This blog post aims to shed some light on the testing in production paradigm. I will explain why giants like Google, Facebook and Netflix see it as a legitimate and very beneficial instrument in their CI/CD pipelines. So much, in fact, that you could consider starting using it as well. I will also provide recommendations for testing in production tools, based on my team’s experience.

Testing In Production – Why?

Before we proceed, let’s make it clear: testing in production is not applicable for every software. Embedded software, on-prem high-touch installation solutions or any type of critical systems should not be tested this way. The risks (and as we’ll see further, it’s all about risk management) are too high. But do you have a SaaS solution with a backend that leverages microservices architecture or even just a monolith that can be easily scaled out? Or any other solution that the company engineers have full control over its deployment and configuration? Ding ding ding – those are the ideal candidates.

So let’s say you are building your SaaS product and have already invested a lot of time and resources to implement both unit and integration tests. You have also built your staging environment and run a bunch of pre-release tests on it. Why on earth would you bother your R&D team with tests in production? There are multiple reasons: let’s take a deep dive into each of them.

Staging environments are bad copies of production environments

Yes, they are. Your staging environment is never as big as your production environment – in terms of server instances, load balancers, DB shards, message queues and so on. It never handles the load and the network traffic production does. So, it will never have the number of open TCP/IP connections, HTTP sessions, open file descriptors and parallel writes DB queries perform. There are stress testing tools that can emulate that load. But when you scale, this stops being sufficient very quickly.

Besides the size, the staging environment is never the production one in terms of configuration and state. It is often configured to start a fresh copy of the app upon every release, security configurations are eased up, ACL and services discovery will never handle real-life production scenarios and the databases are emulated by recreating them from scratch with automation scripts (copying production data is often impossible even legally due to privacy regulations such as GDPR). Well, after all, we all try our best.

At best we can create a bad copy of our production environment. This means our testing will be unreliable and our service susceptible to errors in the real life production environment.

Chasing after maximum reliability before the release costs. A lot.

Let’s just cite Google engineers:

“It turns out that past a certain point, however, increasing reliability is worse for a service (and its users) rather than better! Extreme reliability comes at a cost: maximizing stability limits how fast new features can be developed and how quickly products can be delivered to users, and dramatically increases their cost, which in turn reduces the number of features a team can afford to offer.
§
§ Work instructions
1) List the three kinds of software or systems that, according to the blog post on testing in production, should not be tested this way.
2) Which privacy regulation does the blog post on testing in production mention by name?

§ Extracted data
§
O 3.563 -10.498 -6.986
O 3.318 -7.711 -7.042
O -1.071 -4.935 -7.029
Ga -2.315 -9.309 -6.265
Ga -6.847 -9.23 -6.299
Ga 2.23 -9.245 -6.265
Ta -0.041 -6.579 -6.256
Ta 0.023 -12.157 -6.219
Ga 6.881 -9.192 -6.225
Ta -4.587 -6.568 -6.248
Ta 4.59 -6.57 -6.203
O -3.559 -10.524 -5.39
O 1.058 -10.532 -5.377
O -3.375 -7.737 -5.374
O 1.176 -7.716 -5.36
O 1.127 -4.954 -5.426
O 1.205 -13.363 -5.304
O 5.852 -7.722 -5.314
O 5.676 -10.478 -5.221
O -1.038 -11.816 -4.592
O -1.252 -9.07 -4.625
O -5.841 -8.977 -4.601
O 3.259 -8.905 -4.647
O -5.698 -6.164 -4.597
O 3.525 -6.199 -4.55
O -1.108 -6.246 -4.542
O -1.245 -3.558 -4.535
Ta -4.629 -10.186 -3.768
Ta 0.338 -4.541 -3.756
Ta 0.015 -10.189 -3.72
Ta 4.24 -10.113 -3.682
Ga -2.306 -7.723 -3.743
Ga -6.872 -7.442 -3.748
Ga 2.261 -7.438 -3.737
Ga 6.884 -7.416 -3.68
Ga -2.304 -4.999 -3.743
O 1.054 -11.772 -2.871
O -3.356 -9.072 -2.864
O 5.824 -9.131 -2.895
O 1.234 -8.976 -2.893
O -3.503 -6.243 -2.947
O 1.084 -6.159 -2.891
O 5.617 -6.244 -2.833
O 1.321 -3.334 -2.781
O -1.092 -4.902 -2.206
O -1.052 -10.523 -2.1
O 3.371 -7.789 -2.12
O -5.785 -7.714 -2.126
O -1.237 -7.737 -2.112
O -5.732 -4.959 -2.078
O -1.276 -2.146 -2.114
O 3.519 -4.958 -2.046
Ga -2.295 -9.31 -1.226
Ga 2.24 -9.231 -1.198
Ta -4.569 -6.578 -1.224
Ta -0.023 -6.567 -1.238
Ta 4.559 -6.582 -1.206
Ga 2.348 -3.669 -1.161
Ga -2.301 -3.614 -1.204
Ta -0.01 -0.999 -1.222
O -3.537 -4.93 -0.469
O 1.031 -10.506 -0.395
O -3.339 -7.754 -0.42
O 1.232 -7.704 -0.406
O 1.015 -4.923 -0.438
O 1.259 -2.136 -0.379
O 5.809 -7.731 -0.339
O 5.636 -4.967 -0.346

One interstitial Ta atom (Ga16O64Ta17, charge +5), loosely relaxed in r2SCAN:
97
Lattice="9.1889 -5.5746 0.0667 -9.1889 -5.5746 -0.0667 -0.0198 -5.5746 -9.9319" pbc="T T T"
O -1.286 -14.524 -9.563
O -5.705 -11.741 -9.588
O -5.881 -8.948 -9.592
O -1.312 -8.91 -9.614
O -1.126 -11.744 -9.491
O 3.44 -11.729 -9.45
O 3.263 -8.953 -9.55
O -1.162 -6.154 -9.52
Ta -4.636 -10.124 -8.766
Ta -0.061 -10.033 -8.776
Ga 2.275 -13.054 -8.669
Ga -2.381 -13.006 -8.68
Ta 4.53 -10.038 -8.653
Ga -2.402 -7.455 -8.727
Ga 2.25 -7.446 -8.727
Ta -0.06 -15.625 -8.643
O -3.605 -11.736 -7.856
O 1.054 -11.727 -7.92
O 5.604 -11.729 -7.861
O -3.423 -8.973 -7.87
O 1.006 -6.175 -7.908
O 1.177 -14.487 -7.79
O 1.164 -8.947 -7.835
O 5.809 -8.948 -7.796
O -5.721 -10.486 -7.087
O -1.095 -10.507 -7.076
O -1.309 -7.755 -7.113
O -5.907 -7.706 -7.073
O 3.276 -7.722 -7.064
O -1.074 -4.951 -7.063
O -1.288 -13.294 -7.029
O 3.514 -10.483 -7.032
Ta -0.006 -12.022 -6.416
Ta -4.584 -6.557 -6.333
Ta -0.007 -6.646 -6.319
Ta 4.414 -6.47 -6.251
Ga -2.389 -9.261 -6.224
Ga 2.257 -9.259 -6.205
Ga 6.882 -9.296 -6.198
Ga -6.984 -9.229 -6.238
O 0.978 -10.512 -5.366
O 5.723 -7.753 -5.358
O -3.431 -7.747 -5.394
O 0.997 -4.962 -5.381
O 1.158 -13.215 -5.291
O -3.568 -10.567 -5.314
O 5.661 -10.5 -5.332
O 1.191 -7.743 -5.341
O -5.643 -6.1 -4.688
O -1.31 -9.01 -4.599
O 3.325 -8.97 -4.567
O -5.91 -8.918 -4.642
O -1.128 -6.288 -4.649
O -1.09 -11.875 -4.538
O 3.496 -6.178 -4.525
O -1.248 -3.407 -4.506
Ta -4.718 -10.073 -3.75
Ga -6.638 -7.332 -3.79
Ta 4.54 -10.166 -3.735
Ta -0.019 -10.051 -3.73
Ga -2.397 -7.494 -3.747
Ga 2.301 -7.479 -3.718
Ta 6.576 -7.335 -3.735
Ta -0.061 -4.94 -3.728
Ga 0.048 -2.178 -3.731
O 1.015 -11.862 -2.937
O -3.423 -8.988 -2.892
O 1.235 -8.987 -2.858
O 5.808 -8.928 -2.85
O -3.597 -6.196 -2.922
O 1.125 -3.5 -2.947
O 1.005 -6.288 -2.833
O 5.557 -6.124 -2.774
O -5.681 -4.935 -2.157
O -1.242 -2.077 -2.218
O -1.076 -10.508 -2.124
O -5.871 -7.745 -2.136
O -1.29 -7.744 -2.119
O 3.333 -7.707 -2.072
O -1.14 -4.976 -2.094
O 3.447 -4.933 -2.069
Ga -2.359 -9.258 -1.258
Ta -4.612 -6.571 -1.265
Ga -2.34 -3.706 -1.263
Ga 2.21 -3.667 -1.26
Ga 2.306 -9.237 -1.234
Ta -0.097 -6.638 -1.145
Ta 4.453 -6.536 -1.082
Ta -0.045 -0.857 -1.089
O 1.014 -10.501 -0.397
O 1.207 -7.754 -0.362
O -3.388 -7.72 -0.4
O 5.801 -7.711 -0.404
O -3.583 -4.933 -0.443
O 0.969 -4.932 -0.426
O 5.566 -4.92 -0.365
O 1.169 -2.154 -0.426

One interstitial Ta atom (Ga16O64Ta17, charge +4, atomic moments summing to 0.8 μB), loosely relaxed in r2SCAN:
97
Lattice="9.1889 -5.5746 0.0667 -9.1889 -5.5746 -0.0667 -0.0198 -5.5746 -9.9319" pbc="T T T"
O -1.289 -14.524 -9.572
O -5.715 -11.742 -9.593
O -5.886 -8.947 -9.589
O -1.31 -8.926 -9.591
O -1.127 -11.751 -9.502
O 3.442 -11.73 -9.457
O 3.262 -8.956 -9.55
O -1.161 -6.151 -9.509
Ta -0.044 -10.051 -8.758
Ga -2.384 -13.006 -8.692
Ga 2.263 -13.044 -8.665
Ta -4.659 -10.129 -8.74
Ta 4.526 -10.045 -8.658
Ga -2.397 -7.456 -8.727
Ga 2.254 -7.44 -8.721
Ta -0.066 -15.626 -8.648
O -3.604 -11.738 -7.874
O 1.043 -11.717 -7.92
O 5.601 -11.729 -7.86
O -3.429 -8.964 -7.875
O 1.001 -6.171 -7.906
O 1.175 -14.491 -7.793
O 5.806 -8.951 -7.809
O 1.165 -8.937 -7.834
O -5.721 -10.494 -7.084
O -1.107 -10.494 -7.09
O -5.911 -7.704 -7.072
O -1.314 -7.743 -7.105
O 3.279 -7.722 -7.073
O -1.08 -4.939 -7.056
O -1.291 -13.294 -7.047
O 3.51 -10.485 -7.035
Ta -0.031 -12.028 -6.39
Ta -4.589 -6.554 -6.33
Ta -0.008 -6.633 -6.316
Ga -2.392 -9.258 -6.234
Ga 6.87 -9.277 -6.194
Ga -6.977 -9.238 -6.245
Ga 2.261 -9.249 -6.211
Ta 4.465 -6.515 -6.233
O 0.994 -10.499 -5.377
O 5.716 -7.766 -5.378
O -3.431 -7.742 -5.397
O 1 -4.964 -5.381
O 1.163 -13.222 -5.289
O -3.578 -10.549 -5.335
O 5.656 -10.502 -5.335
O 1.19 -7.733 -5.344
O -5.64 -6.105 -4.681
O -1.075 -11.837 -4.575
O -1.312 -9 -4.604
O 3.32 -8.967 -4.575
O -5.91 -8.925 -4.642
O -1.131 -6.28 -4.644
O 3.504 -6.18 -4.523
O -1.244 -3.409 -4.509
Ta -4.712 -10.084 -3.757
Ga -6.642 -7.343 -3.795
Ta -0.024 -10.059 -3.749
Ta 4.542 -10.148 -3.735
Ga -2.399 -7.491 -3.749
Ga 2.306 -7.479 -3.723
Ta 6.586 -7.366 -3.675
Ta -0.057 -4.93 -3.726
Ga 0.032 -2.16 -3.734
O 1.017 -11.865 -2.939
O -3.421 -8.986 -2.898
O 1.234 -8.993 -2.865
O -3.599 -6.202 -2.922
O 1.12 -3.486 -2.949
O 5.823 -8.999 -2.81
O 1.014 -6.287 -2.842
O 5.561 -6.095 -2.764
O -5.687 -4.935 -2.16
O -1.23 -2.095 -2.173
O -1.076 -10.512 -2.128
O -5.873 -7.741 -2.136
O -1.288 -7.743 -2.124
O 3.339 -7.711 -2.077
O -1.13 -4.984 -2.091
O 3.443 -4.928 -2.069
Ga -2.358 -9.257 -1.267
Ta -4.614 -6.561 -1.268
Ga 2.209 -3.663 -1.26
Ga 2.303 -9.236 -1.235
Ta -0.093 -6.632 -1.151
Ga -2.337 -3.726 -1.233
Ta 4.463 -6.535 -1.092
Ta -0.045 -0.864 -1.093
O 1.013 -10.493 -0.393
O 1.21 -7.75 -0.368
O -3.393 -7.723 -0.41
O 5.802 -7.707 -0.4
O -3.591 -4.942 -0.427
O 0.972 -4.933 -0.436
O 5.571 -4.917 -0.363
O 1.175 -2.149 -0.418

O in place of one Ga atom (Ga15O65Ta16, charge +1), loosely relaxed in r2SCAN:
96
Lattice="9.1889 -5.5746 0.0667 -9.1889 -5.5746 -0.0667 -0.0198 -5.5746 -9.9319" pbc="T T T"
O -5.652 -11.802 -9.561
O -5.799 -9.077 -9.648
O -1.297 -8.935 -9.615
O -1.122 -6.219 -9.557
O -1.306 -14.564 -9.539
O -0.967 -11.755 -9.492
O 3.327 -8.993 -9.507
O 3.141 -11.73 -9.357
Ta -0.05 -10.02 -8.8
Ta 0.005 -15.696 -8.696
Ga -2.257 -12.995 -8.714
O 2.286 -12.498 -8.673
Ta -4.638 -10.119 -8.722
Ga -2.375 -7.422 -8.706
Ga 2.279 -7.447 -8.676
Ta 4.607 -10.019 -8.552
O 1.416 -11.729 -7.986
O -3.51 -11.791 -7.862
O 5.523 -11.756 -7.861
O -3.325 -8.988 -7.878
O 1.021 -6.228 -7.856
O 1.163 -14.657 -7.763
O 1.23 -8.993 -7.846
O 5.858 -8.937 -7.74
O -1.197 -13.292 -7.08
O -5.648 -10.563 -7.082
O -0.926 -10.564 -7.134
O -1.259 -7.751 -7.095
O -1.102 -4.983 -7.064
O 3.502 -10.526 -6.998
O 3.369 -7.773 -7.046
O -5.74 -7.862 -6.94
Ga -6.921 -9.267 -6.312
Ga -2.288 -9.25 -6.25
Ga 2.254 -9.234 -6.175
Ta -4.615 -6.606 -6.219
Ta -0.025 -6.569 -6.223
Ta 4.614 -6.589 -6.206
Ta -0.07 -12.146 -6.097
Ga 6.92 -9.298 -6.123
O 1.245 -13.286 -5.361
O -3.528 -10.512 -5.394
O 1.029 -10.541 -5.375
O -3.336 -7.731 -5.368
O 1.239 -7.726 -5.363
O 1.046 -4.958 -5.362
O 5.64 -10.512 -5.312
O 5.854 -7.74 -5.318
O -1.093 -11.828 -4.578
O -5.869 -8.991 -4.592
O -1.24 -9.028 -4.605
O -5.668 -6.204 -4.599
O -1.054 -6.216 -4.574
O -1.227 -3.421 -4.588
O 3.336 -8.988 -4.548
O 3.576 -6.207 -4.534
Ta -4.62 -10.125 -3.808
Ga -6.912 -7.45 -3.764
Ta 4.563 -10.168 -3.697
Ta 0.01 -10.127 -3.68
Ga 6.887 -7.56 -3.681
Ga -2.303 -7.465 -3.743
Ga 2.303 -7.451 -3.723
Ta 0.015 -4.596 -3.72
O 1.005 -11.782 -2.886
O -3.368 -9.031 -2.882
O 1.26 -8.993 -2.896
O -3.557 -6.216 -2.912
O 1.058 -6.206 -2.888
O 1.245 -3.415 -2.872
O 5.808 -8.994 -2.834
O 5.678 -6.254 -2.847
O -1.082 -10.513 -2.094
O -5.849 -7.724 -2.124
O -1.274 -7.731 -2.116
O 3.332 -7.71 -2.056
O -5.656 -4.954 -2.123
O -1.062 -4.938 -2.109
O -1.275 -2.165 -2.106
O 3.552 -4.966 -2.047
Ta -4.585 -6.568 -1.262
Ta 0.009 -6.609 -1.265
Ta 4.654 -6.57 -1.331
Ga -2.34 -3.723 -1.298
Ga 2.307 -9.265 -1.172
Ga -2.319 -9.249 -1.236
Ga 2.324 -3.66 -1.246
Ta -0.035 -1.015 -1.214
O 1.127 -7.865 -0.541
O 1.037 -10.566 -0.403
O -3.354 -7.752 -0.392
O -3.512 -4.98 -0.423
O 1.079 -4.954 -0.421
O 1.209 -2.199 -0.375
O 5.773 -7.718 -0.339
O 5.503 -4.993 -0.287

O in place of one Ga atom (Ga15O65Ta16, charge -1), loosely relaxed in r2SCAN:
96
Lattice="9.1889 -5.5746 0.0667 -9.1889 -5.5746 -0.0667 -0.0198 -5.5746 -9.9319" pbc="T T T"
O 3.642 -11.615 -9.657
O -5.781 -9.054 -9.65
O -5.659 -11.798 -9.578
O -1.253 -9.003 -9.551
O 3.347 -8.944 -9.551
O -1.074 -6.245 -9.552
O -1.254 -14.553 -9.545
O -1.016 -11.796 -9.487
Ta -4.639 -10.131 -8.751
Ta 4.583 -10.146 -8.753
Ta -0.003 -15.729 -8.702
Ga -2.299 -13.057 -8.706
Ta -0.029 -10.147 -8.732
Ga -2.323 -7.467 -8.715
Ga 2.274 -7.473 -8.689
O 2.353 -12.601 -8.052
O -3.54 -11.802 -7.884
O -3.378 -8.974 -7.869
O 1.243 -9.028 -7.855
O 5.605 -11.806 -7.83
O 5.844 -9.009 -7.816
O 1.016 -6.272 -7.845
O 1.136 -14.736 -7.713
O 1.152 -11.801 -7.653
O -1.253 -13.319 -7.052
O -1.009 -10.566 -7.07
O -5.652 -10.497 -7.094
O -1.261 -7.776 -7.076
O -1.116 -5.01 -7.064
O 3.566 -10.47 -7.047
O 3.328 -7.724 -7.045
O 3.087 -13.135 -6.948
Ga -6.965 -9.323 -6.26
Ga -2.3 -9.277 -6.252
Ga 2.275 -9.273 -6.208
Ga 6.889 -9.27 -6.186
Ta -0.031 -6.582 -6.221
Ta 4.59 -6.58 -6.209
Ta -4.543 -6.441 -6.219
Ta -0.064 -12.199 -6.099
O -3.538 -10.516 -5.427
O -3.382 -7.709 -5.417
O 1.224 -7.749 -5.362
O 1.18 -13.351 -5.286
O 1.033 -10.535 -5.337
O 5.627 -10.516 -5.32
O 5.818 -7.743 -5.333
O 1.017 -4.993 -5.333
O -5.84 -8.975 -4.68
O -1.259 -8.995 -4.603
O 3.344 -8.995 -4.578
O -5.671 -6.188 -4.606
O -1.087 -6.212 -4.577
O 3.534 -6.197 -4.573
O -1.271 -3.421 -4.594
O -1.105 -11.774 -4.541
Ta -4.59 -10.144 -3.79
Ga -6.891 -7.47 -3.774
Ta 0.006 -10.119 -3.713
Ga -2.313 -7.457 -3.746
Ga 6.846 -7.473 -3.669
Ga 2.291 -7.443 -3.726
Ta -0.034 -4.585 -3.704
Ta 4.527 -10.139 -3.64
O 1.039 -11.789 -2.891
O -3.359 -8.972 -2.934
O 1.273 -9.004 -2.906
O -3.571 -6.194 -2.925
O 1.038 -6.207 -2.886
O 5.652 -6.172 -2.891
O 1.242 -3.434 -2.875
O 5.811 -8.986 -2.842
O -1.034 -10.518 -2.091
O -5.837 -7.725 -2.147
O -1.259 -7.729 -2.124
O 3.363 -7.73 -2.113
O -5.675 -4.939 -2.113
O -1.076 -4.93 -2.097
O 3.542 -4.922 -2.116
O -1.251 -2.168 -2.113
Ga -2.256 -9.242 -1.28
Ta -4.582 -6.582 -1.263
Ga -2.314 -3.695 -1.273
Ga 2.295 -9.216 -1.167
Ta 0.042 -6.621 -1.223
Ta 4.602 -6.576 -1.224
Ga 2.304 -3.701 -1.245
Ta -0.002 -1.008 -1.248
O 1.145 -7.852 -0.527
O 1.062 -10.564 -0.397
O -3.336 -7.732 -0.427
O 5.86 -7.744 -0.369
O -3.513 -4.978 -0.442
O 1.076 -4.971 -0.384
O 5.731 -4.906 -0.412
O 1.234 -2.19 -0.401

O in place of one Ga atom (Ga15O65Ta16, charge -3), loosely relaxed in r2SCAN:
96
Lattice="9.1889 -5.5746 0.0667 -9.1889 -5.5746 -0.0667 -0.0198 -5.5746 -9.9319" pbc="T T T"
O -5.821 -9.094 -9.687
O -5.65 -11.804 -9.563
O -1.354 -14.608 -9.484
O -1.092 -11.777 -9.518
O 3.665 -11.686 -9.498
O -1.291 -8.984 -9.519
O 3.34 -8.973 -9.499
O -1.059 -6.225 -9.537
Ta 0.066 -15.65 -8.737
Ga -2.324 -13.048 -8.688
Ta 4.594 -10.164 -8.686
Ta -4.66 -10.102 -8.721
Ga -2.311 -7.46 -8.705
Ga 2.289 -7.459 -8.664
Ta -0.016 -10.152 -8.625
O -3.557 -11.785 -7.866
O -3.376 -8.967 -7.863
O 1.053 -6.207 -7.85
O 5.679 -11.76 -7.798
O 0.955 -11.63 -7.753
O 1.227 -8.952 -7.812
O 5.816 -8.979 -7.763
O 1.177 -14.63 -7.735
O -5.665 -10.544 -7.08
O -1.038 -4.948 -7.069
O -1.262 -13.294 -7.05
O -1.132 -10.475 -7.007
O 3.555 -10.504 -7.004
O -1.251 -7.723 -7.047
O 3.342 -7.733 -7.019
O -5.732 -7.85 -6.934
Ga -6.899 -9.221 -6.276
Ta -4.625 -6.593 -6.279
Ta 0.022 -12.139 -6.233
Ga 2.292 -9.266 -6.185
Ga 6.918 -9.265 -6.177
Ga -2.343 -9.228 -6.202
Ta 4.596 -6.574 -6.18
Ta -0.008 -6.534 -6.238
§
§ Solutions by task
1)
- Embedded software
- On-prem high-touch installation solutions
- Any type of critical systems

2) GDPR